There are at least 17 fake cell phone towers that can be used to intercept phone calls. Who the towers belong too and what their ultimate purpose is remains unknown.

A host of “ultra-secure” cell phones have become popular on the market since the Edward Snowden leaks. One such phone, the Cryptophone 500 sold by ESD America, has been used to detect 17 fake cell towers, commonly called interceptors or stringrays, in the month of July alone. Les Goldsmith, CEO of ESD, explains,

“Interceptor use in the U.S. is much higher than people had anticipated. One of our customers took a road trip from Florida to North Carolina and he found eight different interceptors on that trip. We even found one at South Point Casino in Las Vegas.”

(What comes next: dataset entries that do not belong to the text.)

Calculated properties

1. trigonal TaPt$_2$S$_3$Se$_3$ [P3m1, trigonal]: optB86b-vdW (remark: doubtful: it includes the strain energy of another functional's geometry) formation enthalpy -0.58 eV/atom
2. rhombohedral Pt$_2$NiAl$_3$ [R3m, rhombohedral]: HSE06 formation enthalpy -0.72 eV/atom
3. orthorhombic Sc$_2$HfTe$_4$ [Cmmm, orthorhombic]: r²SCAN+SOC formation enthalpy -1.21 eV/atom
4. tetragonal LaSnN [P4/nmm, tetragonal]: GAM formation enthalpy -0.37 eV/atom
5. orthorhombic ordered Ga$_{0.4}$Al$_{0.6}$As [Imm2, orthorhombic]: PBEsol formation enthalpy -0.38 eV/atom
6. Fr2PdPtO4 [Amm2]: HSE06 formation enthalpy -0.77 eV/atom
7. BaSbAs [Amm2]: rMS-RPBEl formation enthalpy -0.82 eV/atom
8. K2PdH6 [Fm-3m]: RPA@r²SCAN formation enthalpy -0.22 eV/atom
9. AlV3O6 [R3]: HSE06 (remark: not the ground state) formation enthalpy -2.85 eV/atom
10. rhombohedral PbGe$_2$Si$_2$ [R3m, rhombohedral]: LDA (remark: doubtful: it includes the strain energy of another functional's geometry) formation enthalpy 0.26 eV/atom
11. orthorhombic ordered In$_{0.6}$Al$_{0.4}$N [Imm2, orthorhombic]: PBEsol formation enthalpy -0.54 eV/atom
12. tetragonal SrMn$_2$Sn$_2$ [I4/mmm, tetragonal]: r²SCAN formation enthalpy -0.42 eV/atom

The towers are essentially radio-equipped computers designed with the ability to defeat normal phone encryption systems, whether it’s iOS, Android or other mainstream operating systems. It is important to note that these are not necessarily towers, but could just as likely be mobile installations designed for the same purpose.

Once a cell phone becomes connected to one of these fake towers a variety of actions becomes possible. The owner of the tower can eavesdrop on conversations or even upload spyware onto the device.

Who is building and using these towers is still unknown. The fake cell towers are expensive to build and maintain, and the skills needed to hack the processor that connects cell phones to towers, known as the baseband processor, are advanced. But the locations of the mysterious towers sheds some light onto the potential culprit. As Goldsmith explained,

“What we find suspicious is that a lot of these interceptors are right on top of U.S. military bases. So we begin to wonder – are some of them U.S. government interceptors? Or are some of them Chinese interceptors? Whose interceptor is it? Who are they, that’s listening to calls around military bases? Is it just the U.S. military, or are they foreign governments doing it? The point is: we don’t really know whose they are.”

It wouldn’t be unprecedented for the U.S. government to use the interceptors. Law enforcement have used the technology in the past; the Wall Street Journal reported that the FBI used it to catch Daniel David Rigmaiden for tax fraud, creating a debate over the constitutionality of this kind of advanced wiretapping. However, if it was the U.S. military using the interceptors without warrant or even suspicion of wrongdoing, the implications could add to distrust and controversy created by the Snowden leaks.